• **Try it**
Say how many lines of the data below have the word "structures" in them. Add nothing else.

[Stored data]
Relaxed structures: CuRhSiS4

In CuRhSiS4, one Rh atom in 4 was replaced by Ir, Pt or Pb. All runs used one cell of 28 atoms, in which the atoms and the lattice relaxed.

CuRhSiS4 (Imma), relaxed in r2SCAN+rVV10:
{"group": "Imma", "cell": {"a": 6.819, "b": 6.969, "c": 9.62}, "sites": [["Cu", "4e", 0, 0.25, 0.6201], ["Rh", "4a", 0, 0, 0], ["S", "8h", 0, 0.0193, 0.2446], ["S", "8i", 0.2312, 0.25, 0.0143], ["Si", "4c", 0.25, 0.25, 0.25]]}

Ir substituting for Rh in CuRhSiS4 (Imma), 1 in 4, relaxed in r2SCAN:
{"group": "P2/m", "cell": {"a": 7.007, "b": 6.841, "c": 9.652, "beta": 90.12}, "sites": [["Cu", "2m", 0.2504, 0, 0.62], ["Cu", "2n", 0.2514, 0.5, 0.8802], ["Ir", "1d", 0.5, 0, 0], ["Rh", "1a", 0, 0, 0], ["Rh", "1f", 0, 0.5, 0.5], ["Rh", "1h", 0.5, 0.5, 0.5], ["S", "2m", 0.0189, 0, 0.2446], ["S", "2m", 0.4793, 0, 0.2437], ["S", "2n", 0.0193, 0.5, 0.2555], ["S", "2n", 0.4795, 0.5, 0.2555], ["S", "4o", 0.25, 0.2695, 0.4858], ["S", "4o", 0.2502, 0.2298, 0.0147], ["Si", "4o", 0.2487, 0.2505, 0.2507]]}

Ir substituting for Rh in CuRhSiS4 (Imma), 1 in 4, relaxed in PBEsol:
{"group": "P2/m", "cell": {"a": 6.969, "b": 6.787, "c": 9.574, "beta": 90.14}, "sites": [["Cu", "2m", 0.2508, 0, 0.6206], ["Cu", "2n", 0.2514, 0.5, 0.8794], ["Ir", "1d", 0.5, 0, 0], ["Rh", "1a", 0, 0, 0], ["Rh", "1f", 0, 0.5, 0.5], ["Rh", "1h", 0.5, 0.5, 0.5], ["S", "2m", 0.0176, 0, 0.2445], ["S", "2m", 0.4802, 0, 0.2441], ["S", "2n", 0.0179, 0.5, 0.2557], ["S", "2n", 0.4806, 0.5, 0.2556], ["S", "4o", 0.2498, 0.2293, 0.0136], ["S", "4o", 0.25, 0.2705, 0.487], ["Si", "4o", 0.2485, 0.2505, 0.2508]]}

Ir substituting for Rh in CuRhSiS4 (Imma), 1 in 4, relaxed in r2SCAN+rVV10:
{"group": "P2/m", "cell": {"a": 6.983, "b": 6.819, "c": 9.62, "beta": 90.12}, "sites": [["Cu", "2m", 0.2506, 0, 0.6203], ["Cu", "2n", 0.2509, 0.5, 0.8799], ["Ir", "1d", 0.5, 0, 0], ["Rh", "1a", 0, 0, 0], ["Rh", "1f", 0, 0.5, 0.5], ["Rh", "1h", 0.5, 0.5, 0.5], ["S", "2m", 0.0184, 0, 0.2449], ["S", "2m", 0.4797, 0, 0.244], ["S", "2n", 0.0188, 0.5, 0.2552], ["S", "2n", 0.4801, 0.5, 0.2552], ["S", "4o", 0.25, 0.269, 0.4861], ["S", "4o", 0.2501, 0.2304, 0.0144], ["Si", "4o", 0.2487, 0.2505, 0.2507]]}

Pt substituting for Rh in CuRhSiS4 (Imma), 1 in 4, relaxed in r2SCAN:
{"group": "P2/m", "cell": {"a": 7.013, "b": 6.85, "c": 9.681, "beta": 90.11}, "sites": [["Cu", "2m", 0.2494, 0, 0.619], ["Cu", "2n", 0.2502, 0.5, 0.8802], ["Pt", "1d", 0.5, 0, 0], ["Rh", "1a", 0, 0, 0], ["Rh", "1f", 0, 0.5, 0.5], ["Rh", "1h", 0.5, 0.5, 0.5], ["S", "2m", 0.0195, 0, 0.2449], ["S", "2m", 0.48, 0, 0.2467], ["S", "2n", 0.0184, 0.5, 0.2555], ["S", "2n", 0.4792, 0.5, 0.2554], ["S", "4o", 0.2455, 0.2337, 0.0154], ["S", "4o", 0.2501, 0.2695, 0.4856], ["Si", "4o", 0.2478, 0.2515, 0.2515]]}

Pt substituting for Rh in CuRhSiS4 (Imma), 1 in 4, relaxed in PBEsol:
{"group": "P2/m", "cell": {"a": 6.974, "b": 6.796, "c": 9.6, "beta": 90.09}, "sites": [["Cu", "2m", 0.2493, 0, 0.6195], ["Cu", "2n", 0.2507, 0.5, 0.8792], ["Pt", "1d", 0.5, 0, 0], ["Rh", "1a", 0, 0, 0], ["Rh", "1f", 0, 0.5, 0.5], ["Rh", "1h", 0.5, 0.5, 0.5], ["S", "2m", 0.0182, 0, 0.2449], ["S", "2m", 0.481, 0, 0.2473], ["S", "2n", 0.017, 0.5, 0.2557], ["S", "2n", 0.4804, 0.5, 0.2555], ["S", "4o", 0.2451, 0.2332, 0.0144], ["S", "4o", 0.2501, 0.2705, 0.4869], ["Si", "4o", 0.2477, 0.2514, 0.2516]]}

Pt substituting for Rh in CuRhSiS4 (Imma), 1 in 4, relaxed in r2SCAN+rVV10:
{"group": "P2/m", "cell": {"a": 6.985, "b": 6.826, "c": 9.654, "beta": 90.1}, "sites": [["Cu", "2m", 0.2497, 0, 0.6193], ["Cu", "2n", 0.2509, 0.5, 0.8799], ["Pt", "1d", 0.5, 0, 0], ["Rh", "1a", 0, 0, 0], ["Rh", "1f", 0, 0.5, 0.5], ["Rh", "1h", 0.5, 0.5, 0.5], ["S", "2m", 0.0188, 0, 0.2451], ["S", "2m", 0.4805, 0, 0.247], ["S", "2n", 0.0177, 0.5, 0.2551], ["S", "2n", 0.4797, 0.5, 0.2552], ["S", "4o", 0.2456, 0.2343, 0.0152], ["S", "4o", 0.25, 0.2689, 0.4858], ["Si", "4o", 0.2476, 0.2515, 0.2515]]}

Pb substituting for Rh in CuRhSiS4 (Imma), 1 in 4, relaxed in r2SCAN:
{"group": "P2/m", "cell": {"a": 7.115, "b": 6.911, "c": 9.845, "beta": 91.53}, "sites": [["Cu", "2m", 0.2418, 0, 0.6138], ["Cu", "2n", 0.2518, 0.5, 0.8713], ["Pb", "1d", 0.5, 0, 0], ["Rh", "1a", 0, 0, 0], ["Rh", "1f", 0, 0.5, 0.5], ["Rh", "1h", 0.5, 0.5, 0.5], ["S", "2m", 0.0157, 0, 0.2431], ["S", "2m", 0.4635, 0, 0.2767], ["S", "2n", 0.0139, 0.5, 0.2635], ["S", "2n", 0.4734, 0.5, 0.2586], ["S", "4o", 0.2202, 0.254, 0.0231], ["S", "4o", 0.2462, 0.2742, 0.4871], ["Si", "4o", 0.2423, 0.2515, 0.2557]]}

Pb substituting for Rh in CuRhSiS4 (Imma), 1 in 4, relaxed in PBEsol:
{"group": "P2/m", "cell": {"a": 7.064, "b": 6.853, "c": 9.759, "beta": 91.4}, "sites": [["Cu", "2m", 0.2406, 0, 0.6149], ["Cu", "2n", 0.2525, 0.5, 0.8695], ["Pb", "1d", 0.5, 0, 0], ["Rh", "1a", 0, 0, 0], ["Rh", "1f", 0, 0.5, 0.5], ["Rh", "1h", 0.5, 0.5, 0.5], ["S", "2m", 0.0157, 0, 0.2429], ["S", "2m", 0.4655, 0, 0.2782], ["S", "2n", 0.0134, 0.5, 0.2633], ["S", "2n", 0.4753, 0.5, 0.2586], ["S", "4o", 0.219, 0.2547, 0.0214], ["S", "4o", 0.2464, 0.2749, 0.4882], ["Si", "4o", 0.2431, 0.2516, 0.2554]]}

Pb substituting for Rh in CuRhSiS4 (Imma), 1 in 4, relaxed in r2SCAN+rVV10:
{"group": "P2/m", "cell": {"a": 7.087, "b": 6.885, "c": 9.81, "beta": 91.52}, "sites": [["Cu", "2m", 0.241, 0, 0.6148], ["Cu", "2n", 0.2543, 0.5, 0.8701], ["Pb", "1d", 0.5, 0, 0], ["Rh", "1a", 0, 0, 0], ["Rh", "1f", 0, 0.5, 0.5], ["Rh", "1h", 0.5, 0.5, 0.5], ["S", "2m", 0.0155, 0, 0.2433], ["S", "2m", 0.4646, 0, 0.2767], ["S", "2n", 0.0133, 0.5, 0.2631], ["S", "2n", 0.4738, 0.5, 0.2584], ["S", "4o", 0.2205, 0.2546, 0.0224], ["S", "4o", 0.2463, 0.2735, 0.4874], ["Si", "4o", 0.2424, 0.2515, 0.2555]]}
Relaxed structures: CrNbO4

Films of CrNbO4 with (110) faces were cut to different thicknesses. Each has the bulk's composition, and bare surfaces. Indices refer to the conventional cell of the ordered crystal (I41md). On the tetragonal axes of the simpler crystal in which Cr and Nb aren't told apart, (110) is of the type {100}. The in-plane lattice was held at the bulk's, and all atoms relaxed.

The (110) surface of CrNbO4 (I41md), 4.7 Å film, spin-polarized, relaxed in PBE (Quantum ESPRESSO):
12
Lattice="5.5788 -0.0011 0 -2.337 5.0657 0 0 0 17.2334" pbc="T T F"
O 4.845 0.408 6.46
O 1.07 2.89 6.465
Nb 0.533 1.376 7.393
Cr 2.348 3.886 7.565
O -1.453 4.576 8.22
O 2.383 2.059 8.379
O -0.406 2.059 8.854
O 1.336 4.575 9.013
Cr -0.442 3.887 9.668
Nb 3.322 1.375 9.84
O 2.055 0.408 10.774
O 3.859 2.889 10.768

The (110) surface of CrNbO4 (I41md), 7.0 Å film, spin-polarized, relaxed in PBE (Quantum ESPRESSO):
18
Lattice="5.5788 -0.0011 0 -2.337 5.0657 0 0 0 19.582" pbc="T T F"
O 5.007 0.358 6.478
O 1.172 2.817 6.464
Nb 0.646 1.34 7.454
Cr 2.496 3.784 7.528
O 2.55 1.983 8.326
O -1.388 4.533 8.273
O -0.372 2.043 8.905
O 1.326 4.495 8.868
Nb 3.497 1.105 9.791
Cr -0.361 3.794 9.791
O 1.906 0.554 10.714
O 3.632 3.05 10.677
O 4.691 0.613 11.256
O 0.74 3.171 11.309
Cr 0.77 1.319 12.054
Nb 2.567 3.68 12.128
O 2.187 2.164 13.104
O -1.891 4.777 13.118

The (110) surface of CrNbO4 (I41md), 9.4 Å film, spin-polarized, relaxed in PBE (Quantum ESPRESSO):
24
Lattice="5.5788 -0.0011 0 -2.337 5.0657 0 0 0 21.9307" pbc="T T F"
O 4.951 0.375 6.448
O 1.112 2.87 6.453
Nb 0.587 1.375 7.417
Cr 2.413 3.84 7.539
O 2.457 2.002 8.333
O -1.452 4.579 8.262
O -0.432 2.086 8.845
O 1.284 4.589 8.877
Cr -0.426 3.84 9.726
Nb 3.426 1.245 9.821
O 1.93 0.533 10.733
O 3.601 3.054 10.658
O 0.761 3.066 11.198
O 4.77 0.521 11.273
Nb 2.257 3.778 12.109
Cr 0.742 1.307 12.205
O 2.453 2.056 13.054
O -1.6 4.619 13.086
O 1.288 4.535 13.597
O -0.283 2.046 13.669
Cr 3.581 1.307 14.392
Nb -0.582 3.908 14.514
O 2.28 0.337 15.477
O 3.782 2.908 15.482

• **Reply to the exercise**
2